Structured pruning of vision-language models allows recovery of over 95 percent performance with only 5 percent of the original training data.

A machine-rendered reading of the paper's core claim, the machinery that carries it, and where it could break.

This paper examines how to compress large vision-language models by pruning their language model backbones in a structured way, either by removing layers or reducing widths, and then recovering performance through lightweight training. The authors test combinations of supervised fine-tuning and knowledge distillation using logits and hidden states, and find that effective recovery is possible even when using just a small portion of the available data. A key finding is that widthwise pruning performs better than layerwise pruning when resources are limited. This matters because it provides a practical path to deploy powerful multimodal models on devices with constrained memory and compute without needing to retrain from scratch or access massive datasets.

Core claim

The central discovery is that after applying layerwise or widthwise structural pruning to the language model component of LVLMs, a combination of supervised finetuning and hidden-state distillation can recover most of the original performance, and that this recovery succeeds using only 5% of the original data while retaining over 95% of performance. Widthwise pruning maintains better performance in low-resource scenarios, and at small compression levels, finetuning only the multimodal projector is sufficient.

What carries the argument

Structured pruning of the language model backbone (layerwise or widthwise) paired with recovery training via supervised finetuning and knowledge distillation on logits and hidden states.

If this is right

  • Widthwise pruning is more robust than layerwise pruning when finetuning data or compute is scarce.
  • For mild pruning ratios, updating only the multimodal projector during recovery is enough to restore performance.
  • The optimal recovery strategy combines supervised finetuning with distillation of hidden states.
  • High performance retention is achievable with recovery training on as little as 5% of the original dataset.

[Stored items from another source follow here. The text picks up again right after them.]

First-principles data

Q: What does PBEsol give for CuAlW2O8 (space group P2) (remark: doubtful)?
A: The hole mass (harmonic mean over directions) is 1.834 m_e.

Task: estimate the SevenNet-0 (machine-learned potential) result for Zn2In2O5 (space group P63/mmc).
Answer: bulk modulus 137 GPa

Task: estimate the PBE result for NiFe (space group Pm-3m).
Answer: density of states within about 0.2 eV of the Fermi level 1.613 states/eV per atom, mean Fermi velocity 2.660 10⁵ m/s, spin polarisation near the Fermi level -79.65 % and largest spin moment on one atom 2.838 μB
When Fe0.5Ni0.5 (alloy, Fm-3m) is measured, the ordered moment is 2.54 μB (single crystal, for Fe, 300 K, disordered, neutron scattering).

Q: What does MEAM (force field) give for Pd?
A: The volume is 14.7 Å³ per atom.
In the lab, it shows a volume of 14.71 Å³/atom (diffraction).

Q: What does PW91 give for PbZnSTe (space group Pmmn) (remark: doubtful: it includes the strain energy of another functional's geometry)?
A: The formation energy is -0.35 eV per atom.

Task: estimate the SevenNet-0 (machine-learned potential) result for Ti2CN (space group P4/mmm) (at 6 GPa) (remark: without LO-TO splitting).
Answer: highest zone-center phonon frequency 554 cm⁻¹

Task: estimate the PBEsol result for SiO2 (space group Pna21) (-0.8% uniaxial strain along [001]).
Answer: energy relative to the unstrained cell 0.183 meV/atom and uniaxial stress, positive in tension -0.480 GPa

Task: estimate the GFN1-xTB (tight binding) result for a nanosheet of WMoS3Se (+0.8% uniaxial strain in its plane, at right angles to a shortest lattice vector).
Answer: hole mass (harmonic mean over directions) 1.411 m_e, energy relative to the unstrained cell 0.562 meV/atom and uniaxial stress, positive in tension 0.730 N/m

Task: estimate the PBE result for GaAl2P3 (space group Cm) (+1.5% uniaxial strain along [001]).
Answer: energy relative to the unstrained cell 2.235 meV/atom and uniaxial stress, positive in tension 2.330 GPa

Q: What does PBEsol give for half-Heusler LaPtBi (space group F-43m)?
A: The longitudinal speed of sound in a polycrystal is 3.506 km/s, the transverse speed of sound in a polycrystal is 1.808 km/s and the elastic Debye temperature is 201.0 K.

Q: What does PET-OMat-S (machine-learned potential) give for Sr2MgReO6 (space group Fm-3m) (+4.5% shear strain between [001] and [110])?
A: The energy relative to the unstrained cell is 5.972 meV/atom and the shear stress is 3.368 GPa.

Q: What does optB88-vdW give for InAl3P2As2 (space group P3m1)?
A: The calculated band gap is 0.86 eV.

Q: What does SevenNet-0 (machine-learned potential) give for AgBi2S3Br (space group P21/m) (+2.4% uniaxial strain along [100])?
A: The volume is 25.0 Å³ per atom.

Task: estimate the MACE-MPA-0 (machine-learned potential) result for Ti2Nb2VN5 (space group R3m) (+1% biaxial strain in the (0001) plane).
Answer: volume 10.0 Å³ per atom

Task: estimate the optB86b-vdW result for TiWCP (space group P-6m2).
Answer: volume 12.4 Å³ per atom

Task: estimate the r2SCAN result for NaMnCu2F7 (space group C2/c).
Answer: largest spin moment on one atom 4.580 μB

Task: estimate the PBEsol result for Ba2NiWS6 (space group Fm-3m).
Answer: density 5.715 g/cm³, mean distance to the nearest neighbour 2.524 Å, lattice constant a 9.378 Å and mean distance from the S site to its 2 nearest neighbours 2.344 Å

Task: estimate the LDA result for PbSiGe2 (space group P3m1) (-1.5% uniaxial strain along [0001]).
Answer: density of states within about 0.2 eV of the Fermi level 0.120 states/eV per atom

Q: What does r2SCAN give for Hg2Cd2SeTe3 (space group Pmmm) (on the lattice of Pb2Cd2SeTe3)?
A: The calculated band gap is 0.00 eV.

Q: What does PBE give for InGaO3 (space group P63/mmc) (-0.8% biaxial strain in the (0001) plane)?
A: The calculated band gap is 1.37 eV.
Experiment gives unstrained InGaO3 (β-Ga2O3 type, C2/m) a band gap of 3.3 eV (approximate).

Q: What does PBEsol give for KRbCu2F6 (space group Fm-3m)?
A: The density of states within about 0.2 eV of the Fermi level is 0.328 states/eV per atom.

Q: What does PBE give for TaNb2C3 (space group Immm)?
A: The density of states within about 0.2 eV of the Fermi level is 0.336 states/eV per atom.

Q: What does PBE give for Ge2N2O (space group Cmc21) (-1% biaxial strain in the (010) plane)?
A: The volume is 14.1 Å³ per atom.
Measurements on unstrained Ge2N2O (Cmc21) find a volume of 13.68 Å³/atom (diffraction).

Q: What does PET-OMat-S+D3(BJ) (machine-learned potential) give for kyanite (Al2SiO5) (space group P-1)?
A: The volume is 9.3 Å³ per atom.
In the lab, it shows a volume of 9.17 Å³/atom (diffraction).

Q: What does PET-OMat-S (machine-learned potential) give for In3GaAs2Sb2 (space group R3m) (+1% uniaxial strain along [11-20], other dimensions held)?
A: The energy relative to the unstrained cell is 0.672 meV/atom and the uniaxial stress, positive in tension is 0.706 GPa.

Task: estimate the PBEsol result for ZrHf3O8 (space group C222) (+2% biaxial strain in the (010) plane).
Answer: volume 14.1 Å³ per atom

Q: What does r2SCAN give for rutile TiO2 (space group P42/mnm) (remark: doubtful: it includes the strain energy of another functional's geometry)?
A: The energy relative to the C2/m structure is 6.86 meV/atom.

Q: What does LDA give for MgPb2S2Se (space group Immm)?
A: The volume is 23.1 Å³ per atom.

Q: What does MACE-MPA-0 (machine-learned potential) give for Ga4Al3As7 (space group Cm)?
A: The volume is 23.5 Å³ per atom.

Q: What does PBEsol give for MnFePtPd9 (space group P3m1)?
A: The net magnetic moment is 0.82 μB per atom.

Q: What does AM05 give for NaH (space group Fm-3m) (+0.5% biaxial strain in the (001) plane)?
A: The calculated band gap is 3.65 eV.

Task: estimate the PBE result for rhombohedral Bi (space group R-3m).
Answer: volume 36.8 Å³ per atom
In experiments on Bi (R-3m), the volume is 35.39 Å³/atom (diffraction).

Where Pith is reading between the lines

These are editorial extensions of the paper, not claims the author makes directly.

  • This approach could reduce the need for training smaller LVLMs from scratch by instead compressing larger pretrained ones.
  • Similar pruning and recovery techniques might apply to other large multimodal architectures beyond the tested 3B-7B range.
  • Developers could use this to iteratively prune and recover models to find optimal compression levels without full retraining.

Load-bearing premise

The load-bearing premise is that the pruning dynamics, optimal recovery methods, and data efficiency observed on the three tested LVLM families and benchmarks will hold for other model sizes, tasks, and deployment environments.

What would settle it

Observing that recovery training with 5% data on a new LVLM family or a different multimodal benchmark results in performance retention below 90% of the original would falsify the data-efficiency claim.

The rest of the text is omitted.